Blueprint: KKR and ODCE’s redemption queues, real estate’s prominence at Davos, MN’s seed M&G investment

KKR and the ODCE index both face redemptions queues as investors rebalance portfolios; real estate prominent at the World Economic Forum in Davos; MN escalates fund commitment sizes as it seeds M&G's new core fund; and more in today's briefing, exclusively for our valued subscribers.

They said it

“Office should not be a core asset class because it is more volatile than other asset classes”

Adam Gallistel, Singaporean sovereign wealth fund GIC‘s head of Americas, on office’s place in the hierarchy, speaking on placement agent’s Park Madison Partners‘ podcast Real Estate Capital.

What’s new?

Redemption time: Billy Butcher, chief executive of KKR’s Real Estate Select Trust, becomes the latest leader to limit redemptions, although the New York manager’s non-listed REIT is structured differently than some of its competitors. (Source: Getty / KKR)

KREST the Redeemer
Another week, another non-listed REIT has put the gates up. The latest to limit redemptions is New York-based KKR from its KKR Real Estate Select Trust vehicle. The firm received repurchase requests of $128 million in the trailing quarter and, like its peers Blackstone and Starwood, KKR’s vehicle limits redemption requests to 5 percent for a trailing quarter to protect itself and investors alike from the forced selling of assets. KKR’s fund however is structured slightly differently than its peers in that it only limits redemptions for the quarter. It does not have the 2 percent redemption limit for any given month, like Blackstone’s BREIT and Starwood’s SREIT.

_ _ _ _ _ _ _

**Task objective:**
According to the Blueprint briefing, what total value of repurchase requests did KKR receive in the trailing quarter for its Real Estate Select Trust vehicle?

**Material provided:**
_ _ _ _ _ _ _

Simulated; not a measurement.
{"formula": "C19H14Au2Cl2NP", "space_group": "P-1", "property": "relaxed structure and formation energy", "method": {"name": "r²SCAN+rVV10", "program": "dft", "known_error": "On molecular and organic crystals with hydrogen in our tests, none with a Hubbard U, it put 14 formation energies 0.1 eV per atom below their measured enthalpies, and made volumes 5% too small, on average. Its competing phases and elements may have used any of our builds. Put on one zero, their energies agreed within 0.13 meV per atom in nine of ten, but about one magnetic run in fifty ended in another state."}, "notes": ["The values with spin–orbit coupling rest on a further run, with no atom moved. All the others leave it out.", "The hull is built from a list of measured and predicted phases of these elements, in the same method. Most of those were relaxed by a learned potential and then loosely by DFT, which in a few left the potential's cell as it was.", "In our tests the cohesive energies of 22 transition metals missed by 0.4 eV per atom on average, and a compound carries its elements' errors in proportion.", "The formation energy leaves out zero-point energy, which matters with so much hydrogen.", "The cohesive energy is relative to free atoms, and not to free molecules.", "An organic compound can lie far above the hull and still keep, since its bonds change only over high barriers.", "The groups are judged by their atoms' distances, and leave out bonds to metals.", "A label such as H1 counts that element's sites, in the structure's order.", "The formation energy is relative to N₂ molecules, H₂ molecules, fcc Au, graphite, black P (measured enthalpies usually start from red P or else from white P, which lies higher) and Cl₂ molecules.", "Our list of phases has no other structure of this formula, so none was compared.", "In a crystal of molecules, the gap in r²SCAN+rVV10 was typically 35 to 45% narrower than by G₀W₀ in our tests."], "structure": {"cell": {"a": 9.596, "b": 9.648, "c": 10.428, "alpha": 79.21, "beta": 80.53, "gamma": 81.98}, "sites": [["N", "2i", 0.0031, 0.2711, 0.4504], ["H", "2i", 0.0627, 0.0557, 0.1242], ["H", "2i", 0.0943, 0.0696, 0.6284], ["H", "2i", 0.1156, 0.2476, 0.9108], ["H", "2i", 0.1466, 0.532, 0.818], ["H", "2i", 0.1674, 0.0222, 0.8858], ["H", "2i", 0.3082, 0.8934, 0.5909], ["H", "2i", 0.2885, 0.2475, 0.7074], ["H", "2i", 0.3776, 0.6124, 0.8224], ["H", "2i", 0.3753, 0.0838, 0.1833], ["H", "2i", 0.3886, 0.8587, 0.858], ["H", "2i", 0.3927, 0.6448, 0.0958], ["H", "2i", 0.4328, 0.3604, 0.1074], ["H", "2i", 0.4478, 0.9037, 0.3691], ["H", "2i", 0.4671, 0.6935, 0.2975], ["Au", "2i", 0.1285, 0.5436, 0.2068], ["Au", "2i", 0.2518, 0.5127, 0.4809], ["C", "2i", 0.0271, 0.7314, 0.849], ["C", "2i", 0.033, 0.8702, 0.8672], ["C", "2i", 0.0951, 0.6475, 0.5255], ["C", "2i", 0.1202, 0.1747, 0.4277], ["C", "2i", 0.1514, 0.6386, 0.8349], ["C", "2i", 0.1581, 0.0711, 0.5323], ["C", "2i", 0.163, 0.9146, 0.8718], ["C", "2i", 0.1982, 0.1825, 0.3005], ["C", "2i", 0.2237, 0.2688, 0.9108], ["C", "2i", 0.2643, 0.3008, 0.0233], ["C", "2i", 0.2769, 0.9741, 0.5103], ["C", "2i", 0.2816, 0.6843, 0.838], ["C", "2i", 0.2872, 0.8223, 0.8564], ["C", "2i", 0.3152, 0.0822, 0.281], ["C", "2i", 0.321, 0.2698, 0.7957], ["C", "2i", 0.3551, 0.9798, 0.3852], ["C", "2i", 0.4027, 0.3329, 0.0202], ["C", "2i", 0.4584, 0.302, 0.793], ["C", "2i", 0.4996, 0.3318, 0.906], ["P", "2i", 0.14, 0.3214, 0.1704], ["Cl", "2i", 0.1169, 0.7823, 0.2163], ["Cl", "2i", 0.437, 0.3498, 0.428]], "relaxed_in": "r²SCAN+rVV10", "before_relaxation": {"source": "a measured one from the Crystallography Open Database", "space_group": "P-1", "cell": {"a": 9.738, "b": 9.838, "c": 10.857, "alpha": 77.74, "beta": 78.09, "gamma": 80.73}, "sites": [["N", "2i", 0.0011, 0.2759, 0.4487], ["H", "2i", 0.051, 0.063, 0.1399], ["H", "2i", 0.103, 0.0719, 0.6085], ["H", "2i", 0.138, 0.2376, 0.93], ["H", "2i", 0.149, 0.5519, 0.8291], ["H", "2i", 0.1574, 0.0087, 0.874], ["H", "2i", 0.2958, 0.9105, 0.5702], ["H", "2i", 0.2985, 0.2507, 0.7357], ["H", "2i", 0.3579, 0.6322, 0.8342], ["H", "2i", 0.361, 0.0831, 0.1974], ["H", "2i", 0.3622, 0.8533, 0.8589], ["H", "2i", 0.4133, 0.6499, 0.0946], ["H", "2i", 0.4229, 0.3556, 0.092], ["H", "2i", 0.4234, 0.9127, 0.3665], ["H", "2i", 0.4718, 0.7042, 0.2684], ["Au", "2i", 0.1191, 0.5375, 0.2037], ["Au", "2i", 0.2513, 0.5072, 0.4818], ["C", "2i", 0.0272, 0.7351, 0.8435], ["C", "2i", 0.0315, 0.8743, 0.8564], ["C", "2i", 0.0914, 0.6441, 0.5261], ["C", "2i", 0.1194, 0.1752, 0.4241], ["C", "2i", 0.1495, 0.6442, 0.8366], ["C", "2i", 0.1555, 0.0739, 0.5264], ["C", "2i", 0.1553, 0.9177, 0.8635], ["C", "2i", 0.1955, 0.1821, 0.2999], ["C", "2i", 0.2271, 0.264, 0.9238], ["C", "2i", 0.2639, 0.2997, 0.0289], ["C", "2i", 0.269, 0.9786, 0.5029], ["C", "2i", 0.274, 0.6928, 0.8411], ["C", "2i", 0.277, 0.8246, 0.855], ["C", "2i", 0.3088, 0.0824, 0.2795], ["C", "2i", 0.3241, 0.2677, 0.8085], ["C", "2i", 0.3462, 0.9801, 0.3809], ["C", "2i", 0.398, 0.3321, 0.0217], ["C", "2i", 0.4608, 0.2978, 0.8058], ["C", "2i", 0.4958, 0.3296, 0.9094], ["P", "2i", 0.1359, 0.3179, 0.1723], ["Cl", "2i", 0.1039, 0.769, 0.2142], ["Cl", "2i", 0.4323, 0.3446, 0.4314]]}}, "values": {"formation_energy_eV_per_atom": -0.003, "energy_above_hull_meV_per_atom": 233, "cohesive_energy_eV_per_atom": 5.07, "band_gap_eV": 3.14, "gap_is_direct": false, "least_direct_gap_eV": 3.19, "density_g_per_cm3": 2.69, "volume_Å3_per_atom": 11.92, "magnetic_order": "none", "formation_energy_with_spin_orbit_eV_per_atom": -0.002, "band_gap_with_spin_orbit_eV": 3.04, "least_direct_gap_with_spin_orbit_eV": 3.09, "covalent_groups_of_non_metals_per_formula_unit": {"C19H14NP": 1}, "dimensions_of_bonding": 0, "is_polar": false, "nearest_neighbours_Å": {"H–C": 1.08, "N–C": 1.16, "C–C": 1.39, "C–P": 1.8, "Au–C": 1.9, "Au–P": 2.23, "Au–Cl": 2.27}, "neighbours": {"N": "2 C at 1.16 and 1.37 Å (177° apart)", "H1, H2, H3, H4, H5, H6, H7, H8, H9, H10, H11, H12, H13 and H14": "1 C at 1.08 to 1.09 Å", "Au1": "1 P at 2.23 Å and 1 Cl at 2.31 Å (P–Au–Cl 173°)", "Au2": "1 C at 1.90 Å and 1 Cl at 2.27 Å (C–Au–Cl 179°)", "C1, C8 and C10": "2 C at 1.39 to 1.41 Å (118 to 120° apart) and 1 P at 1.80 to 1.82 Å", "C2, C5, C6, C7, C9, C11, C12, C13, C14, C15, C16, C17, C18 and C19": "1 H at 1.08 to 1.09 Å and 2 C at 1.39 to 1.40 Å (C–C–C 119 to 121°)", "C3": "1 N at 1.16 Å and 1 Au at 1.90 Å (N–C–Au 178°)", "C4": "1 N at 1.37 Å and 2 C at 1.39 and 1.41 Å", "P": "3 C (1 at 1.80, 1 at 1.81 and 1 at 1.82 Å) and 1 Au at 2.23 Å", "Cl1 and Cl2": "1 Au at 2.27 to 2.31 Å"}, "shortest_distances_of_other_pairs_Å": {"Au–Au": 3.22}, "lowest_mixture_of_other_formulas": [{"formula": "C", "share_of_atoms": 0.402}, {"formula": "C4H12PCl", "space_group": "P6_3mc", "share_of_atoms": 0.385, "formation_energy_eV_per_atom": -0.318, "structure_is_by_analogy": true}, {"formula": "NH4Cl", "space_group": "P-43m", "share_of_atoms": 0.154, "formation_energy_eV_per_atom": -0.706, "structure_is_from": "the Materials Project"}, {"formula": "Au", "share_of_atoms": 0.048}, {"formula": "AuPCl4", "space_group": "P2_1/c", "share_of_atoms": 0.006, "formation_energy_eV_per_atom": -0.766, "structure_is_from": "the Materials Project"}, {"formula": "Au2P3", "space_group": "C2/m", "share_of_atoms": 0.005, "formation_energy_eV_per_atom": -0.143, "structure_is_from": "the Materials Project"}], "energy_above_that_mixture_meV_per_atom": 233}, "measured": ["Measured at an unlisted temperature: a = 9.738 Å, b = 9.838 Å, c = 10.857 Å, α = 77.74°, β = 78.09° and γ = 80.73° (Zhang et al., Organometallics, 2015; COD 4087943). The relaxed volume is 5.8% smaller. In the measured cell, the relaxed fractional coordinates put every atom but H within 0.21 Å of its measured place, and every H within 0.35 Å. A measured place of H is often rough, above all where it was found with X-rays, which hardly see H and put it too near the atom that it is bonded to. One C atom's nearest N in the measured crystal lies at 1.13 Å, and in the relaxed one those two lie 1.17 Å apart. Either the calculation or the measurement may be at fault, since published coordinates are often much less sure than the cell."], "notes_on_the_results": {"notes": ["DFT reaches this structure both by itself and after a learned potential has taken the relaxation's first steps. No distortion of lower symmetry was looked for, except any that an order of spins or orbitals brings, so the crystal may be unstable against one.", "Its volume ends 6% smaller than in the measured structure from which it began. The calculation leaves out thermal and zero-point expansion.", "The strongest bonds, judged by their lengths, form separate Au₂C₁₉PNH₁₄Cl₂ groups, and the shortest contact between those is H–H at 2.13 Å. Between atoms other than H it is Au–Au at 3.22 Å.", "No moments survive from a start with parallel spins.", "The band gap is indirect, from the zone-boundary point k = (0, 0.5, 0) to the zone-boundary point k = (0.5, 0.5, 0). The least direct gap lies at a point near k = (0.23, 0.39, −0.06). Here k is in the reciprocal axes of the conventional cell."]}, "run_times": {"relaxation_and_ground_state": ["The learned potential PET-MAD, first guess at the structure, which DFT may not use (78 atoms): 42 s on 4 vCPUs (Intel Xeon).", "r²SCAN+rVV10 single point, 3 runs (78 atoms): from 16 s to 28 s (both of those: 12 k-points, spin-polarised) on 16 vCPUs (Intel Xeon), summing to 71 s.", "r²SCAN+rVV10 relaxation, 3 runs (78 atoms): from 35 s (48 k-points, 2 steps) to 54 s (12 k-points, 12 steps) on 16 vCPUs, summing to 2.3 min.", "r²SCAN+rVV10 single point with band energies, 3 runs (78 atoms, 12 k-points): from 24 s (bands at 15 k-points) to 41 s (bands at 36 k-points) on 16 vCPUs (Intel Xeon), summing to 1.7 min.", "r²SCAN+rVV10+SOC single point with band energies (78 atoms, 8 k-points, bands at 15 k-points): 1.7 min on 16 vCPUs (Intel Xeon).", "Together these used 1.9 vCPU-hours."]}}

_ _ _ _ _ _ _

**Final answer:**
$128 million